Obama's Double Standard -- Honduras v. Iran

President Obama was decidedly tight-lipped in his initial reactions to the election irregularities and resultant demonstrations in Iran. By contrast, he has come out quite forceful and direct in his opposition to what he – and Hugo Chavez and the United Nations – call the illegal ouster of the president of Honduras, Jose Manuel Zelaya.

Zelaya was quick to notice the unusual reaction by the American president. “The United States has changed a great deal,” he said at the news conference after the U.N. passed a resolution condemning the military’s seizure of power in Honduras. Well, change is what Obama ran on and change is what we’re getting – heaven help us.

Not only did Obama denounce Zelaya’s removal from office, calling it an illegal coup, but he went so far as to call for Zelaya’s reinstatement. This from the president so hesitant to tell other countries what to do lest the U.S. be seen as bullying. Interestingly, he chooses this situation and this leader to support loudly and without reservation.

Zelaya was elected president of Honduras in 2005 and, under that country’s constitution, he was to serve a four year term, ending this year. Instead, he had been pushing for a referendum to eliminate the presidential term limit and allow him to continue as president. He was ousted by the army on June 28 which stormed the presidential palace and took the president from his bed to a plane heading to Costa Rica. Later, the Honduran Congress replaced the exiled president with Roberto Micheletti, the president of Congress.

The Honduran Supreme Court had ruled that the proposed referendum was unconstitutional and the Honduras Congress agreed. With no backing down from President Zelaya, those opposed to his efforts to expand his term organized the ouster.

Zelaya is a socialist who is a close ally of Venezuelan President Hugo Chávez and Daniel Ortega of Nicaragua.

The Obama administration had apparently been trying to prevent the constitutional crisis in Honduras from exploding into a military clash, but those efforts failed.

Rather than taking the wait-and-see approach used in Iran, Obama immediately came to defend the ousted president – despite the fact that his removal seemed to have been in an effort to defend democracy and oppose a unilateral grab for power.
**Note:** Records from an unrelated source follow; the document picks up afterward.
{"compound": "TlAuS2", "space_group": "I-42d, no. 122", "method": "optB86b-vdW", "E_f [eV/atom]": 0.00}
{"compound": "MgIn3N4", "space_group": "P-43m", "method": "r²SCAN+rVV10", "cell volume per atom [Å³/atom]": 14.9}
{"compound": "TiSi2C3", "space_group": "R3m", "system": "(11-26) surface", "method": "r2SCAN", "remark": "may be polar", "surface energy γ [J/m2]": 2.58}
{"compound": "α-RuP4", "space_group": "P2_1/c, no. 14", "system": "temperature: 600, bands: hse06, carriers: holes, doping: 19", "method": "perturbation theory (r²SCAN)", "ion-clamped dielectric constant passed to AMSET": 15.9}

Compound & Space group & Theory & net spin moment [Bohr magnetons per atom] \\
\hline
LiMg2Sb & #225 & r²SCAN & 0.00 \\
Calculated properties

According to r²SCAN, Y3NiSb3 (space group P4/nmm) has an energy relative to the most stable decomposition products of 49 meV atom⁻¹ and a DOS(E_F) of 0.20 per eV per atom.
At the r2SCAN+rVV10 level, the (121) surface of MgZnSn2As4 (space group I-4) shows a surface formation energy of 0.83 J m-2.
At the G₀W₀@r2SCAN, before the exciton level, tetragonal AlSbO4 (space group #109) shows a calculated QP gap E_g (G₀W₀, no e–h interaction) of 4.42 eV.
According to RPBE, tetragonal ZnBeTe2(1 0 2) (space group #122) has a DFT-RPBE adsorption energy E_ad of molecularly adsorbed H2O of -0.73 eV.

ordered Sn1.5Ge0.5C [No. 156]; PBEsol; density of states within about 0.4 eV of the Fermi level 0.185 states/eV per atom
MnGeSSe [Pm]; LDA (remark: doubtful); volume 18.6 Å³/atom
Li4AgInSn2 [R-3m]; PBEsol; density 5.729 g/cm³; mean distance to the nearest neighbour 2.782 Å; lattice constant a 4.639 Å; lattice constant c 22.76 Å; mean distance from the Sn site to its 14 nearest neighbours 3.031 Å
In6TeSSe4, 2D sheet, uniaxial ΔL/L0 = +0.8% along the in-plane direction orthogonal to a shortest lattice vector; PET-MAD-S 1.6+D3(BJ) (machine-learned potential); energy relative to the unstrained cell 0.361 meV/atom; uniaxial stress, positive in tension 0.400 N/m
rock-salt vanadium nitride [No. 225]; AM05; volume 8.5 Å³/atom; vs observed: volume 8.77 Å³/atom (diffraction)
NbRu4MoC6 [No. 187]; PET-OMat-S (machine-learned potential); elastic constant C44 97.67 GPa
GaSbPAs [No. 160]; MACE-MPA-0 (machine-learned potential); lowest optical phonon at the zone centre (negative if imaginary) 22.00 cm⁻¹
zinc-blende Si0.5Ge0.5, (001)-plane biaxial strain: -2.25%, cell clamped out of plane; Tersoff (force field); lowest optical phonon at the zone centre (negative if imaginary) 465.9 cm⁻¹
CdCu3O4 [No. 6], (001)-plane biaxial strain: +3.6%, cell clamped out of plane; r²SCAN (remark: doubtful: it includes the strain energy of another functional's geometry); energy relative to the unstrained cell 19.39 meV/atom
HfPI [No. 156]; vdW-DF2; mean electron effective mass 1.50 m_e
ZrWMo [No. 74], (001)-plane biaxial strain: +1%, cell clamped out of plane; LDA (VWN); density of states within about 0.2 eV of the Fermi level 0.515 states/eV per atom
wurtzite GaN [P63mc]; r²SCAN; static dielectric constant 9.9; vs observed: static permittivity 9.3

The newly sworn in president would like the U.S. and the rest of the world to acknowledge that fact.

According to the New York Times, Micheletti has reached out to the world community, explaining that “Mr. Zelaya’s arrest by the army had been under an official arrest warrant based on his flouting of the Constitution.”

“We respect the whole world, and we only ask that they respect us and leave us in peace,” the Times quotes Mr. Micheletti from a radio interview. The Times also indicated that Micheletti confirmed that the “previously scheduled elections called for November would go on as planned.”

It would be nice if our president would at least pay lip service to the idea that the U.S. supports democracy and opposes efforts to silence the will of the people. If, in fact, the proposed constitutional referendum was an unconstitutional, illegal power grab, as their Supreme Court ruled, then perhaps arresting and removing the president was appropriate.

It begs the question why Obama was so quick to denounce the military’s action in Honduras (as “anti-democratic"), while not loudly supporting the pro-democracy protesters in Iran. Curious.